§ Text block:
Lockless Inc
Purchase »
- Linux
- Windows
- Developers
Benchmarks
Installation
Articles
Technical
Downloads
Documentation
What's New
About Us
Help

Priority Spin Locks

Often one wishes to use threads within a program with differing intrinsic priorities. For example, a thread which deals with the user interface should have a lower latency compared to a compute thread, so that the user experience is improved. When such threads interact, the parallel primitives then need to understand these priorities in order to satisfy them. If your program synchronizes using mutexes, the pthreads library facilitates this through the pthread_mutexattr_setprotocol() function using the values PTHREAD_PRIO_INHERIT or PTHREAD_PRIO_PROTECT.

In order to implement priority-understanding mutexes, the pthreads library then has to tell the kernel extra information compared to standard mutex locks. On Linux, this is done through the futex API. The reason the kernel is involved is that mutexes cause waiting threads to sleep. Thus the kernel needs to know when the priority of a sleeping thread changes in order to decide when to awaken it. (The highest priority threads should awaken first.) Similarly, it also needs to know which threads own which locks. Fortunately, the futex system call hides this complexity, and implementing these mutex types simply involves storing the thread id (tid) of the thread that has the lock within the futex location corresponding to the lock. The kernel then knows which threads are waiting on the lock via the internal wait-queue, and knows which thread has the lock via that tid.

However, mutexes are not the only thread synchronization primitive. Another very commonly used primitive is a spin-lock. These are more efficient when the time taken within a critical section is small compared to the context-switch time. For many cases within the kernel itself these are used. However, the problem with spinlocks is that most implementations do not support thread priorities. Thus most users have to use the mutex equivalent instead. This article shows how such spinlocks can be constructed purely within user-space.

§ Tasks to carry out:
1 > Using the article on priority spin locks, explain in one to three sentences why the kernel is involved in implementing priority-understanding mutexes.
2 > According to the article on priority spin locks, what is stored within the futex location corresponding to the lock?

§ Supplied information:
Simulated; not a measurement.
{"formula": "Y2Ir", "space_group": "Pnma", "property": "Bader charges", "method": {"name": "r²SCAN, with Bader's analysis of the density", "program": "our DFT code", "known_error": "In our tests on over 100 crystals, our DFT code's and VASP's mean charges of an element differed by 0.01 e in the median, and by about 0.3 e at most, in perchlorates, where our DFT code's match a calculation with all the electrons."}, "notes": ["Sites are numbered by element in the order of the structure's list, and are given only where an element's atoms differ by 0.05 e or more.", "A Bader charge is not an oxidation state: in a salt it's usually smaller, and in an alloy it also counts how the atoms share the space.", "Our own script averages the atoms' charges, and gives any maximum of the density on a bond between two like atoms of a non-metal or metalloid to those atoms.", "Electrons between the atoms, as in an electride, count as an atom's unless the density has a maximum there.", "The values leave out spin–orbit coupling."], "structure": {"cell": {"a": 7.232, "b": 4.606, "c": 8.818}, "sites": [["Y", "4c", 0.006, 0.25, 0.1608], ["Y", "4c", 0.1411, 0.25, 0.5823], ["Ir", "4c", 0.243, 0.25, 0.9095]], "relaxed_in": "r²SCAN", "starting_structure": "a calculated one from the Open Quantum Materials Database"}, "values": {"mean_charges_e": {"Y": 1.46, "Ir": -2.93}, "charges_of_unlike_sites_e": {"Y1": 1.5, "Y2": 1.43}, "mean_basin_volumes_Å3": {"Y": 17.4, "Ir": 38.7}}, "ground_state": {"method": "r²SCAN", "program": "our DFT code", "energy_above_hull_meV_per_atom": 27, "magnetic_order": "none"}, "run_times": {"this_property": ["Our DFT code, r²SCAN single point with Bader charges (12 atoms, 320 k-points): 16 s on 16 vCPUs (AMD EPYC)."]}}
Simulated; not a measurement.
{"formula": "ThPdBeSi2", "space_group": "I-4m2", "property": "band gap", "method": {"name": "HSE06, without phonons or spin–orbit coupling", "program": "dft", "known_error": "In our tests HSE06 closed several narrow gaps, of up to 0.3 eV, and an optical one of 0.75 eV. A zero can also be false where the real crystal has a lower symmetry."}, "values": {"band_gap_eV": 0.0, "band_gap_with_spin_orbit_eV": null}, "structure": {"cell": {"a": 4.095, "c": 9.997}, "sites": [["Th", "2a", 0, 0, 0], ["Pd", "2c", 0, 0.5, 0.25], ["Be", "2d", 0, 0.5, 0.75], ["Si", "4e", 0, 0, 0.3799]], "relaxed_in": "r²SCAN", "starting_structure": "a calculated one from the Alexandria database"}, "ground_state": {"method": "r²SCAN", "program": "dft", "energy_above_hull_meV_per_atom": 11, "band_gap_eV": 0.0, "band_gap_with_spin_orbit_eV": 0.0, "magnetic_order": "none"}, "notes_on_the_results": {"notes": ["HSE06 with spin–orbit coupling wasn't run, since so plain a metal would have no gap with it either."]}, "run_times": {"this_property": ["HSE06 single point with band energies (5 atoms, 243 k-points, bands at 8 k-points): 21 s on 16 vCPUs (Intel Xeon)."]}}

§ Solved tasks:
1 > Mutexes cause waiting threads to sleep, so the kernel needs to know when the priority of a sleeping thread changes in order to decide when to awaken it. It also needs to know which threads own which locks.

2 > The thread id (tid) of the thread that has the lock.